The North American plate is moving slowly relative to the Earth poles. NGS treats the North American Plate as fixed. This means that the transformation parameters must change from NAD83 to the Earth (WGS84). There are 14 parameters: dX, dY, dZ, rotX, rotY, rotZ, dScale and rates for parameter.

These parameters treat the entire continent as homogenous, that California is moving at the same rate as Georgia. This assumption is ok, but we know through the CORS that different parts of the plate move in different directions and at different rates. Think of a boat floating across the lake. The whole boat moves, but you can feel it torque and twist as the external forces of the waves act on it. Treating all points on the boat as homogenous is a functional assumption, but to get more precision, we might model how the different parts of the boat move independently of each other, as well as how the boat moves as a hole. HTDP does this on a continental scale. NGS still applies the 14 parameter shift to determine where NAD83 is relative to WGS84 at a particular moment in time, but it also applies regional velocities determined from long term CORS observations. Today, when OPUS provides us with a position, it actually processes all of the vectors in WGS84 (ITRF2008) and adjusts the vectors to determine the position of the user. It then uses HTDP to determine the NAD83 position at epoch 2010.

Users in the United States should (unless there is reason to do otherwise) use HTDP as the transformation from WGS84 to NAD83 and should use an epoch date of 2010 as this is the current official epoch of NAD83(2011).

 

[Sean Joyce]

Will do.
How will this affect all of the work that I have done in the past on this job and other jobs as I had no knowlegde in the past that this needed to be done?

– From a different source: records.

Ge2SSe (P21/m), atomically thin sheet, number of layers: 2 / rev-vdW-DF2 / ionization potential: 4.9 eV; vs experiment: Ge2SSe (alloy, Pnma): ionisation energy 5.6 eV (XPS)
1T-TaS2 (P-3m1), sheet, 2 layers / r2SCAN+D3(BJ) / work function: 5.1 eV; vs experiment: TaS2 (P-3m1): work function 5.2 eV
InGaSe2, sheet / PBE+D3(BJ) (remark: doubtful: it includes the strain energy of another functional's geometry) / enthalpy of mixing from the two-dimensional end members InSe and GaSe of the same structure type: 5.932 meV atom⁻¹
FePtNi2 (Imma), (110) surface, 6.3 Å film / DFT-PBEsol / work function: 5.3 eV
3R-MoSe2, atomically thin sheet, number of layers: 2 / PBE+D3(BJ) / hole effective mass (harmonic mean over directions): 1.305 m0
theta-CuGa2 (P4/mmm), (001) surface, 17.3 Å film / rSCAN (remark: doubtful: it includes the strain energy of another functional's geometry) / surface energy σ: 1.1 J m-2
RbH2CdOI3 (Cc), point defect N_O, 1-in-4 replacement / DFT-PBEsol / a: 10.75 Å / lattice constant b: 10.23 Å / cell parameter along the c axis: 8.624 Å / ⟨dNN⟩ (dopant site, 2-fold coordination): 1.040 Å / ΔV_atom/V_atom: -0.670 %
InGaAl2O6 (Cm) / DFT-PBEsol / mean atomic volume: 11 Å^3/atom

DFT results

C15 CaPd$_{2}$ (space group No. 227); PBE; density ρ: 7.25 g/cm³; energy above the lowest-energy combination of other phases: -105 meV atom⁻¹; energy of cohesion: 3.81 eV atom⁻¹; D(E$_{F}$): 0.66 per eV per atom
Cs$_{3}$VAs$_{2}$ (cesium vanadium arsenide) (space group No. 15); r2SCAN+rVV10; magnetic moment: 0.33 μB per atom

First-principles data

formula & case & theory & remark & result \\
\hline
the reaction Si3H8* → SiH3SiHSiH3* + H* on Si-terminated TaSi2(10-12) & - & harmonic transition-state theory on optB88-vdW//rev-vdW-DF2 & the same calculation in rev-vdW-DF2 missed its lab check on barriers; the barrier may be too low, as DFT didn't follow the whole path; it probably has a faster way to split & log10 of the forward rate constant in s⁻¹ (200 °C) 10.5; log10 of the forward rate constant in s⁻¹ (300 °C) 11.2; log10 of the forward rate constant in s⁻¹ (400 °C) 11.6; log10 of the reaction probability per collision from the gas (300 °C) 0.0 \\
reaction [Ti(OH)4(H2O)2] + C2H8O7P2 ⇌ [TiO(C2H6O7P2)(H2O)3] + 2 H2O in aqueous solution & ligand, in any protonation state: 1-hydroxyethane-1,1-diphosphonate & ωB97M-V/C-PCM//B3LYP-D4 with no outer waters & not checked against measurements, and ωB97M-V/SMD's mean absolute error on binding constants is 8.1 log units & log10 of the equilibrium constant at 25 °C 16.0 \\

We still need the question answered as to the effect on work we have done. I am currently setting the epoch manually but before I and I think many of us just set the Geoid with the current epoch and surveyed. What happens when we revisit a job?

 

[Adam]

You can test this with the LS Sean, just go change the coordinate system epoch date and look at coordinates. I looked and compared at my house it's not much.

 

[Sean Joyce]

thanks Adam
actually I have done changed the epoch and gone back to a job and noticed no real difference but I will look at the list like you said.

 

[Joe Paulin]

Thanks for the explanation - this helps me. Again, so that I understand correctly, the HDTP setting and Epoch date setting will be defaulted to HDTP and 2010.0 in the next software release? This isn't something that end users would want to set each time (even though I enjoy learning about this!)

 

[Joe Paulin]

Phew, I'm glad I work in boring ol Ohio...not much movement in the last six years!

 

[Joe Paulin]

So just changing the epoch date from 2016.5871 to 2010.0 results in a change of one of my coordinates (Stark County for the Ohioans here) as follows (rounding to the nearest hundredth):
N:+0.02'
E:-0.04'
Elev:+0.02'

It's not huge, but enough that I want it to be right from here on out.
What that means for me is paying attention to the epoch date from here on out. The good thing is with how J-Field handles things, I can always open up old jobs, check the epoch date, change if necessary and re-export if needed.

 

[Matt Johnson]

Thanks for the explanation - this helps me. Again, so that I understand correctly, the HDTP setting and Epoch date setting will be defaulted to HDTP and 2010.0 in the next software release? This isn't something that end users would want to set each time (even though I enjoy learning about this!)

Yes these will be the defaults. The same state plane coordinate system can be used for many projects so it only needs to be setup once.